Well, I was a little disappointed, but not really surprised, when she didn't return my call right away. By New Year's, I figured I'd never hear back from her. But then she did call, on an evening when I wasn't home, and left a message; said she'd be happy to have lunch sometime. She sounded nervous, strangely enough, in the message; the way she spoke, the sound of her voice, it was her nervous voice. But friendly.

Well today, over email, we finally made plans. We're going to get together Friday for lunch. I don't really know what I expect to come of this lunch. I'm not entirely sure why I'm doing this. I mean, I'm just not sure that it's possible to pick up a friendship again after all this time, especially given how close we once were and how much time has since gone by. I mean, can either of us feel totally comfortable, totally ourselves, around each other again? How open and honest are we likely to be with each other? Because, really, will we trust each other again? Will we care? And what's going on in her life, anyway; how might we both have changed, since 5 years ago? Will it be awkward?

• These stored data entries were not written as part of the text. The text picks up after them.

Relaxed structures from a DFT study of Cl on O's site in amorphous In-Ga-Zn oxide (In:Ga:Zn = 3:2:1)

They can include metastable forms and reference structures, such as a clean host or a free molecule. Learned potentials proposed many of the starting structures, and made any amorphous part.

A periodic cell (ClGa24In36O101Zn12, charge +1), relaxed in r2SCAN:
174
Lattice="13.0886 0 0 0 13.0886 0 0 0 13.0886" pbc="T T T"
O 2.808 0.668 0.073
O 5.145 2.938 0.127
O 8.33 9.946 0.066
O 3.059 10.839 0.232
O 3.767 5.383 0.391
Ga 7.604 8.286 0.388
O 10.607 0.353 0.516
In 12.628 7.349 0.587
O 3.258 8.159 0.635
O 10.78 8.317 0.805
O 0.084 1.269 0.888
O 11.668 5.383 1.081
In 7.156 11.536 1.109
O 8.07 4.747 1.243
O 0.482 9.216 1.246
O 5.491 10.326 1.177
Ga 1.825 1.55 1.362
Ga 8.411 2.851 1.369
O 10.221 3.102 1.366
Zn 4.689 6.884 1.398
O 5.645 0.121 1.466
In 3.72 12.298 1.554
Zn 11.553 1.837 1.838
In 4.241 3.85 1.76
In 0.692 4.73 1.774
O 2.167 3.296 1.868
O 10.888 10.791 1.887
O 7.814 7.627 2.128
Zn 2.155 8.454 2.202
Zn 10.201 12.522 2.324
O 5.51 5.437 2.429
O 0.813 6.71 2.43
Ga 7.278 5.862 2.538
O 2.637 0.625 2.721
In 9.862 8.224 2.703
O 8.367 11.993 2.662
In 10.567 4.552 2.779
O 7.691 2.259 2.93
In 12.637 10.174 2.858
Zn 5.996 1.299 3.026
O 12.481 3.62 3.034
Zn 5 9.661 2.951
O 4.104 7.97 3.147
O 11.362 0.639 3.337
O 3.783 11.16 3.344
O 10.075 6.33 3.54
O 4.639 2.705 3.563
O 1.276 9.124 3.813
O 0.548 11.766 3.787
O 11.333 9.017 4.02
Ga 12.883 0.259 4.217
O 6.338 10.491 4.154
O 7.404 5.304 4.287
Ga 7.705 12.06 4.385
O 6.062 13.072 4.449
O 9.781 3.529 4.517
In 0.803 7.095 4.468
In 3.047 1.549 4.573
O 0.894 1.714 4.713
Ga 8.447 2.207 4.713
Ga 0.169 3.431 4.669
O 8.754 8.355 4.732
O 1.206 4.931 4.834
O 4.023 5.362 4.849
Ga 4.056 7.249 4.838
In 2.206 10.787 4.769
O 8.863 0.391 4.912
In 5.739 4.127 4.864
Ga 4.89 11.696 4.983
In 8.87 6.307 5.307
O 6.803 2.472 5.547
In 6.977 9.092 5.506
O 3.253 12.737 5.469
In 10.227 9.652 5.639
O 2.472 7.512 5.735
O 5.625 7.483 5.742
O 8.497 10.94 5.742
O 4.059 10.203 5.839
Ga 2.707 4.705 5.935
O 12.294 0.09 6.011
O 12.298 3.277 6.231
O 12.886 7.427 6.203
O 2.922 2.896 6.267
Ga 10.502 3.664 6.273
In 10.237 0.162 6.444
O 10.431 5.511 6.409
Zn 6.027 0.988 6.537
O 1.056 10.479 6.569
O 9.465 2.23 6.719
O 11.114 11.047 6.859
O 5.983 12.117 6.866
O 5.765 4.632 7.001
O 7.897 6.803 7.143
Ga 11.422 6.914 7.096
In 0.123 1.65 7.239
Ga 6.114 6.426 7.212
Ga 12.869 11.667 7.177
In 1.334 8.544 7.254
O 10.287 8.322 7.372
Zn 3.016 12.515 7.405
Zn 5.007 10.313 7.522
O 2.474 5.397 7.62
O 6.772 9.46 7.55
O 4.233 0.946 7.788
In 7.795 11.395 7.785
O 1.137 12.923 7.827
O 9.161 12.961 8.197
O 6.649 1.716 8.396
O 11.622 1.118 8.478
Ga 6.106 3.552 8.499
In 3.07 2.461 8.59
Zn 1.008 4.753 8.642
In 8.726 2.028 8.743
O 1.012 2.878 8.686
In 8.246 8.223 8.662
O 12.825 8.466 8.71
Cl 12.012 5.58 8.808
O 5.451 6.988 8.815
O 2.73 8.51 8.821
O 3.907 11.301 8.787
In 11.141 9.688 8.939
O 10.268 3.587 8.999
O 9.113 10.18 9.028
In 3.419 6.513 9.059
O 12.312 11.464 9.091
In 5.342 0.01 9.308
O 7.7 3.973 9.27
O 4.542 3.73 9.465
O 6.821 11.754 9.624
Ga 9.198 4.851 9.797
O 9.358 6.692 9.767
In 10.659 12.667 9.762
Ga 3.205 9.983 9.912
O 2.463 0.843 10.022
In 0.894 12.587 9.972
In 11.57 2.393 10.166
O 1.486 5.856 10.231
In 13.059 7.369 10.409
O 9.706 1.324 10.554
O 7.436 8.707 10.57
O 1.728 10.798 10.641
O 12.467 0.562 11.047
O 4.027 6.344 11.015
In 5.84 7.448 10.954
O 10.912 9.003 11.022
In 7.969 10.749 11.026
O 4.941 0.998 11.095
O 4.386 9.272 11.145
Ga 9.983 7.454 11.378
O 9.873 11.644 11.433
O 2.761 3.26 11.519
Zn 1.124 4.194 11.539
Ga 3.192 1.457 11.574
O 12.356 3.637 11.594
O 6.502 5.407 11.586
In 4.649 4.332 11.672
O 9.524 4.571 11.693
O 11.593 6.523 11.734
O 0.952 8.166 12.008
Zn 9.14 0.522 12.292
In 2.52 6.718 12.381
O 7.389 12.48 12.368
Ga 11.23 4.797 12.468
Ga 8.015 5.269 12.548
O 8.646 7.037 12.572
In 1.22 10.215 12.61
O 12.598 11.376 12.667
Ga 12.272 0.083 12.839
In 6.141 1.149 12.753
O 7.985 2.04 12.922
In 10.706 10.286 12.92
O 0.893 5.564 12.972
Ga 4.391 9.501 12.998
O 5.836 7.937 13.085

A periodic cell (ClGa24In36O101Zn12, charge +1), relaxed in HSE06:
174
Lattice="13.0886 0 0 0 13.0886 0 0 0 13.0886" pbc="T T T"
O 2.799 0.674 0.065
O 5.147 2.941 0.103
O 8.318 9.946 0.068
O 3.039 10.832 0.248
O 3.771 5.383 0.374
Ga 7.595 8.291 0.393
O 10.601 0.346 0.518
In 12.632 7.356 0.596
O 3.258 8.157 0.642
O 10.788 8.316 0.833
O 0.082 1.228 0.915
O 11.679 5.398 1.087
In 7.137 11.534 1.103
O 8.051 4.742 1.234
O 5.485 10.321 1.175
O 0.481 9.207 1.253
O 5.628 0.115 1.445
Ga 1.823 1.553 1.357
Ga 8.413 2.858 1.353
O 10.223 3.11 1.374
Zn 4.689 6.887 1.395
In 3.707 12.303 1.543
In 4.252 3.851 1.734
Zn 11.531 1.808 1.826
O 2.171 3.307 1.826
In 0.706 4.745 1.774
O 10.923 10.816 1.866
O 7.813 7.617 2.123
Zn 2.147 8.45 2.213
Zn 10.186 12.509 2.332
O 5.513 5.438 2.4
Ga 7.277 5.851 2.542
O 0.822 6.705 2.458
O 2.663 0.639 2.702
In 9.852 8.181 2.709
O 8.344 11.964 2.66
In 10.592 4.546 2.781
O 7.691 2.238 2.9
In 12.628 10.166 2.865
Zn 5.985 1.294 3.014
Zn 4.983 9.671 2.953
O 12.502 3.672 3.052
O 4.097 7.973 3.163
O 11.35 0.634 3.347
O 3.758 11.168 3.339
O 4.646 2.721 3.54
O 10.005 6.292 3.526
O 1.261 9.13 3.824
O 0.516 11.765 3.812
O 11.29 9.028 3.998
Ga 12.881 0.279 4.223
O 6.313 10.48 4.173
O 7.38 5.298 4.294
Ga 7.678 12.043 4.38
O 6.044 13.06 4.437
O 9.777 3.496 4.488
In 0.851 7.09 4.49
In 3.054 1.554 4.553
O 0.917 1.731 4.633
Ga 8.435 2.191 4.669
Ga 0.206 3.438 4.672
O 8.745 8.336 4.753
In 2.184 10.796 4.771
O 8.834 0.383 4.903
In 5.734 4.112 4.882
O 1.242 4.933 4.868
O 4.056 5.381 4.873
Ga 4.069 7.263 4.856
Ga 4.857 11.704 4.962
In 8.837 6.298 5.316
O 6.812 2.465 5.529
In 6.985 9.101 5.517
O 3.243 12.758 5.465
In 10.215 9.649 5.635
O 8.482 10.927 5.73
O 2.487 7.546 5.751
O 5.632 7.504 5.766
Ga 2.75 4.695 5.947
O 4.03 10.246 5.851
O 12.304 0.171 6.027
O 3.013 2.894 6.229
O 12.315 3.275 6.215
Ga 10.519 3.647 6.212
O 12.904 7.415 6.205
In 10.227 0.129 6.389
O 10.423 5.498 6.372
Zn 6.05 0.987 6.546
O 1.027 10.482 6.562
O 9.524 2.215 6.73
O 11.103 11.131 6.723
O 6.017 12.127 6.881
O 5.802 4.632 7.013
Ga 11.42 6.898 7.058
Ga 6.118 6.43 7.224
O 7.901 6.813 7.161
Ga 12.848 11.685 7.154
In 0.083 1.666 7.303
In 1.316 8.567 7.261
O 10.336 8.336 7.36
Zn 3.011 12.531 7.411
Zn 5.022 10.348 7.513
O 2.528 5.407 7.622
O 6.784 9.473 7.551
O 4.251 0.934 7.817
In 7.817 11.395 7.785
O 1.118 12.916 7.836
O 9.192 12.956 8.17
O 6.685 1.717 8.393
Ga 6.133 3.545 8.507
O 11.658 1.131 8.581
In 3.104 2.451 8.595
O 1.089 2.911 8.606
Zn 1.019 4.781 8.595
In 8.762 2.032 8.727
In 8.238 8.231 8.671
Cl 12.004 5.579 8.777
O 5.441 6.994 8.819
O 2.712 8.534 8.82
O 12.842 8.465 8.752
O 3.919 11.308 8.799
In 11.15 9.646 8.993
O 9.137 10.16 9.006
O 12.266 11.445 9.05
O 10.285 3.575 9.079
In 3.41 6.56 9.055
In 5.375 0.002 9.309
O 7.726 3.968 9.265
O 4.578 3.685 9.479
O 6.859 11.761 9.623
Ga 9.204 4.851 9.819
O 9.353 6.694 9.774
In 10.642 12.653 9.753
Ga 3.193 10.006 9.917
O 2.419 0.862 10.024
In 0.865 12.591 9.963
O 1.475 5.843 10.219
In 11.525 2.366 10.266
In 13.076 7.335 10.418
O 9.68 1.29 10.554
O 7.411 8.719 10.557
O 1.716 10.821 10.647
O 4.009 6.353 11.003
In 5.827 7.453 10.956
In 7.968 10.743 11.032
O 12.461 0.527 11.082
O 4.927 0.949 11.099
O 10.881 9.002 11.051
O 4.36 9.278 11.153
Ga 9.979 7.441 11.383
O 9.867 11.623 11.424
O 2.769 3.258 11.514
Zn 1.132 4.202 11.543
Ga 3.183 1.451 11.563
O 12.356 3.633 11.631
O 6.491 5.421 11.582
In 4.643 4.337 11.66
O 9.522 4.599 11.719
O 11.597 6.527 11.732
O 0.953 8.163 12.007
Zn 9.126 0.499 12.296
In 2.528 6.726 12.39
O 7.376 12.467 12.372
Ga 11.236 4.811 12.481
Ga 7.999 5.287 12.551
O 8.636 7.05 12.572
In 1.214 10.206 12.61
In 6.131 1.146 12.743
O 12.59 11.341 12.668
Ga 12.271 0.043 12.864
O 7.973 2.019 12.93
In 10.697 10.276 12.931
O 0.901 5.584 12.979
Ga 4.377 9.505 13.001
O 5.834 7.944 13.075

A periodic cell (ClGa24In36O101Zn12, charge -1), relaxed in r2SCAN:
174
Lattice="13.0886 0 0 0 13.0886 0 0 0 13.0886" pbc="T T T"
O 8.058 2.01 0.013
O 2.863 0.676 0.114
O 5.201 2.971 0.124
O 3.099 10.867 0.226
Ga 7.576 8.322 0.325
O 3.84 5.425 0.439
O 10.665 0.456 0.499
In 12.653 7.358 0.604
O 3.3 8.188 0.717
O 0.134 1.343 0.792
O 10.802 8.331 0.842
O 11.69 5.354 1.018
In 7.182 11.554 1.048
O 8.003 4.763 1.163
O 0.507 9.24 1.239
O 5.545 10.312 1.169
Ga 1.85 1.588 1.361
O 5.674 0.144 1.486
Ga 8.393 2.95 1.516
Zn 4.791 6.91 1.463
In 3.734 12.325 1.58
O 10.165 3.086 1.819
O 2.305 3.313 1.791
In 4.365 3.897 1.8
In 0.794 4.702 1.765
O 11.003 10.901 1.793
Zn 11.654 1.892 1.88
O 7.665 7.812 2.103
Zn 2.159 8.415 2.278
Zn 10.237 12.579 2.29
O 5.666 5.467 2.419
O 0.899 6.706 2.36
Ga 7.482 5.915 2.638
O 8.424 11.908 2.603
In 9.721 8.211 2.676
O 2.55 0.615 2.754
O 12.671 3.4 2.909
In 10.802 4.701 2.892
In 12.63 10.159 2.866
Zn 5.078 9.655 2.957
Zn 6.008 1.331 3.073
O 7.566 2.523 3.103
O 9.403 6.174 3.16
O 4.144 7.979 3.218
O 11.44 0.607 3.316
O 3.83 11.142 3.328
O 4.619 2.698 3.595
O 1.22 9.083 3.843
O 0.547 11.748 3.835
O 11.221 8.999 3.917
O 6.425 10.435 4.225
Ga 12.917 0.274 4.27
Ga 7.748 12.071 4.319
O 12.012 5.515 4.399
O 6.102 13.017 4.383
O 7.242 5.518 4.484
In 0.602 6.933 4.473
In 2.96 1.562 4.594
O 8.899 0.486 4.682
Ga 12.971 3.831 4.705
In 2.223 10.752 4.738
O 1.402 4.827 4.803
O 8.756 8.291 4.775
O 0.823 1.739 4.934
Ga 8.406 2.274 4.874
In 5.777 4.1 4.883
O 4.082 5.344 4.87
Ga 3.958 7.22 4.887
O 9.584 3.826 5.03
Ga 4.935 11.673 4.995
In 9.019 6.051 5.392
In 6.913 8.848 5.447
O 3.297 12.727 5.447
In 10.216 9.578 5.642
O 6.729 2.417 5.676
O 2.339 7.426 5.73
O 8.735 11.189 5.74
O 4.067 10.17 5.801
Ga 2.804 4.613 5.949
O 5.434 7.499 5.935
O 12.194 0.002 6.021
O 12.725 7.668 6.164
O 3.077 2.825 6.325
O 12.201 3.346 6.325
In 10.106 12.99 6.299
Zn 5.906 0.953 6.615
Ga 11.155 6.847 6.604
O 1.175 10.544 6.615
O 9.373 1.953 6.746
Ga 10.421 3.454 6.711
O 5.983 12.074 6.813
O 11.217 10.873 6.882
In 0.148 1.644 7.092
O 5.736 4.56 7.073
O 7.861 6.722 7.191
In 1.26 8.556 7.216
Ga 12.898 11.664 7.175
Ga 6.083 6.349 7.258
O 10.238 8.326 7.425
Zn 2.992 12.437 7.364
O 6.83 9.45 7.454
Zn 5.019 10.241 7.478
O 2.528 5.251 7.646
O 4.199 0.86 7.846
In 7.777 11.361 7.772
O 1.149 12.955 7.816
O 9.21 12.859 8.223
O 11.652 1.19 8.425
O 6.593 1.626 8.478
Zn 0.9 4.742 8.511
Cl 11.992 5.779 8.528
In 3.046 2.442 8.581
O 0.969 2.861 8.646
Ga 6.092 3.478 8.55
In 8.282 8.21 8.62
O 10.243 3.686 8.651
In 8.66 1.868 8.755
O 5.389 6.945 8.841
O 2.728 8.484 8.764
O 12.964 8.671 8.845
O 3.92 11.234 8.755
In 11.157 9.688 8.879
O 9.108 10.187 9.044
In 3.348 6.486 9.061
O 12.328 11.51 9.083
O 7.726 3.835 9.309
In 5.268 13.022 9.386
O 4.545 3.639 9.531
O 6.795 11.712 9.61
Ga 9.177 4.847 9.708
O 9.335 6.671 9.768
In 10.729 12.724 9.759
Ga 3.177 9.935 9.878
In 11.671 2.454 10.022
In 0.909 12.598 9.961
O 2.476 0.856 10.061
O 1.416 5.809 10.122
In 0.011 7.373 10.377
O 9.765 1.443 10.516
O 7.427 8.691 10.527
O 1.765 10.821 10.643
In 5.805 7.448 10.908
O 12.483 0.616 11.005
O 3.959 6.327 11.028
O 10.829 9.064 11.025
In 8.036 10.747 10.974
O 4.34 9.245 11.142
O 4.953 0.952 11.161
O 12.355 3.735 11.427
Ga 9.957 7.486 11.35
O 9.899 11.74 11.432
Zn 1.158 4.234 11.46
O 6.513 5.412 11.502
Ga 3.216 1.47 11.61
O 2.768 3.264 11.578
O 9.549 4.567 11.605
In 4.649 4.352 11.691
O 11.601 6.588 11.685
O 0.988 8.156 12.012
Zn 9.193 0.575 12.291
O 7.418 12.528 12.326
Ga 11.259 4.867 12.374
Ga 8.014 5.271 12.498
In 2.558 6.745 12.488
O 8.657 7.042 12.578
In 1.254 10.227 12.611
O 12.647 11.421 12.569
Ga 12.305 0.126 12.806
In 6.195 1.187 12.785
O 0.923 5.539 12.935
In 10.752 10.307 12.886
O 5.817 7.95 13.018
Ga 4.405 9.506 13.001
O 8.347 9.966 13.067

A periodic cell (ClGa24In36O101Zn12, charge -1), relaxed in HSE06:
174
Lattice="13.0886 0 0 0 13.0886 0 0 0 13.0886" pbc="T T T"
O 8.049 2 0.031
O 2.863 0.685 0.114
O 5.202 2.972 0.107
O 3.089 10.865 0.247
Ga 7.581 8.321 0.318
O 3.841 5.423 0.427
O 10.665 0.461 0.5
In 12.662 7.365 0.602
O 3.303 8.185 0.712
O 0.136 1.331 0.8
O 10.819 8.328 0.868
O 11.705 5.361 0.987
In 7.174 11.552 1.049
O 8.015 4.759 1.153
O 0.51 9.235 1.234
O 5.549 10.305 1.167
Ga 1.852 1.595 1.357
O 5.66 0.141 1.479
Ga 8.409 2.949 1.52
Zn 4.794 6.91 1.451
In 3.723 12.336 1.582
O 10.176 3.094 1.844
O 2.313 3.323 1.769
In 4.378 3.896 1.78
In 0.814 4.71 1.756
O 11.029 10.911 1.765
Zn 11.664 1.89 1.903
O 7.69 7.796 2.087
Zn 2.157 8.408 2.279
Zn 10.238 12.569 2.283
O 5.672 5.466 2.391
O 0.896 6.697 2.369
Ga 7.483 5.905 2.631
O 8.412 11.903 2.603
O 2.561 0.633 2.749
In 9.725 8.19 2.688
In 10.827 4.735 2.844
O 12.695 3.421 2.909
In 12.628 10.156 2.856
Zn 5.068 9.666 2.962
Zn 6.01 1.333 3.08
O 7.584 2.505 3.098
O 9.405 6.16 3.163
O 4.136 7.981 3.221
O 11.451 0.59 3.319
O 3.815 11.15 3.326
O 4.624 2.713 3.577
O 1.206 9.085 3.836
O 0.539 11.734 3.844
O 11.189 9.046 3.909
O 6.414 10.421 4.241
Ga 12.912 0.256 4.291
Ga 7.747 12.067 4.322
O 12.009 5.529 4.367
O 6.101 13 4.373
O 7.24 5.498 4.469
In 0.611 6.936 4.48
In 2.962 1.561 4.593
O 8.888 0.486 4.701
Ga 12.944 3.869 4.708
In 2.213 10.744 4.738
O 8.751 8.29 4.776
Ga 8.393 2.273 4.878
In 5.767 4.099 4.896
O 1.383 4.838 4.857
O 4.085 5.352 4.881
Ga 3.956 7.225 4.89
O 0.84 1.694 4.96
Ga 4.924 11.676 4.984
O 9.54 3.823 5.095
In 9.007 6.034 5.391
O 3.309 12.741 5.447
In 6.921 8.846 5.456
In 10.203 9.578 5.646
O 6.71 2.409 5.663
O 2.336 7.457 5.723
O 8.74 11.192 5.744
O 4.048 10.198 5.807
O 5.437 7.505 5.928
Ga 2.815 4.608 5.958
O 12.171 13.082 6.038
O 12.725 7.647 6.164
O 3.142 2.83 6.302
O 12.178 3.314 6.298
In 10.091 12.985 6.306
Zn 5.905 0.949 6.629
Ga 11.14 6.853 6.606
O 1.158 10.536 6.607
Ga 10.412 3.43 6.732
O 9.373 1.927 6.78
O 6.005 12.075 6.819
O 11.218 10.853 6.886
In 0.143 1.635 7.092
O 5.765 4.567 7.082
O 7.848 6.738 7.188
In 1.238 8.56 7.215
Ga 12.887 11.657 7.181
Ga 6.075 6.362 7.262
O 10.235 8.331 7.425
O 6.839 9.457 7.447
Zn 2.992 12.437 7.364
Zn 5.03 10.267 7.469
O 2.554 5.287 7.639
In 7.785 11.357 7.782
O 1.141 12.941 7.819
O 4.206 0.842 7.873
O 9.226 12.841 8.234
O 11.683 1.203 8.459
O 6.599 1.625 8.483
Zn 0.922 4.75 8.482
Cl 11.999 5.771 8.514
In 3.071 2.429 8.576
O 1.032 2.872 8.562
Ga 6.104 3.48 8.554
In 8.278 8.211 8.616
O 10.249 3.686 8.66
In 8.653 1.852 8.763
O 5.371 6.956 8.841
O 2.69 8.494 8.777
O 12.94 8.657 8.845
O 3.93 11.231 8.767
In 11.148 9.688 8.875
O 9.105 10.174 9.045
In 3.338 6.517 9.062
O 12.317 11.508 9.087
O 7.737 3.823 9.314
In 5.282 13.012 9.399
O 4.558 3.612 9.531
O 6.812 11.717 9.617
Ga 9.179 4.845 9.703
O 9.332 6.668 9.757
In 10.733 12.72 9.768
Ga 3.167 9.944 9.883
In 0.899 12.607 9.958
O 2.449 0.874 10.07
In 11.633 2.443 10.054
O 1.413 5.809 10.109
In 0.03 7.37 10.37
O 9.755 1.433 10.512
O 7.41 8.69 10.508
O 1.765 10.842 10.652
In 5.799 7.45 10.908
O 12.473 0.604 11.018
O 3.952 6.33 11.02
O 10.801 9.075 11.033
In 8.043 10.736 10.972
O 4.949 0.922 11.172
O 4.322 9.248 11.15
Ga 9.956 7.485 11.331
O 12.357 3.741 11.409
O 9.894 11.735 11.428
Zn 1.169 4.245 11.453
O 6.508 5.418 11.507
Ga 3.218 1.471 11.607
O 2.778 3.266 11.574
O 9.555 4.583 11.599
In 4.647 4.357 11.685
O 11.608 6.604 11.665
O 0.991 8.157 12.007
Zn 9.183 0.565 12.303
Ga 11.273 4.887 12.345
O 7.414 12.526 12.341
Ga 8.015 5.279 12.493
In 2.567 6.753 12.487
O 8.66 7.047 12.561
In 1.254 10.231 12.612
O 12.65 11.414 12.573
Ga 12.303 0.116 12.819
In 6.19 1.184 12.791
O 0.936 5.552 12.935
In 10.754 10.301 12.882
O 5.824 7.955 13.008
Ga 4.4 9.511 13.004
O 8.337 9.967 13.057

Okay, that one was a stupid question; I already know it's going to be awkward. But HOW awkward will it be, how long will the awkwardness last? Will she be wondering why the fuck I called her out of the blue? I don't know if I could even say, really.

And finally, am I being crazy/obsessed/overly-girlly in analyzing and worrying over this at all? I mean, dude, would guys go through stuff like this, thoughts like this, over their friendships? Somehow I doubt it. Somehow, I think you've just gotta be a girl to understand. And, frankly, a somewhat unbalanced girl at that.

Tuesday, January 6, 2009

Safety First

It's so reassuring to receive an email at work that reads:

"Maintenance staff will be performing work on the second floor of the building this afternoon which will require the use of a torch and welding equipment. As a precaution, the building's fire alarm system will be turned off. During this time, if you smell smoke but don't see any smoke or flames, call the Business Office. If you see smoke or flames, please call 911."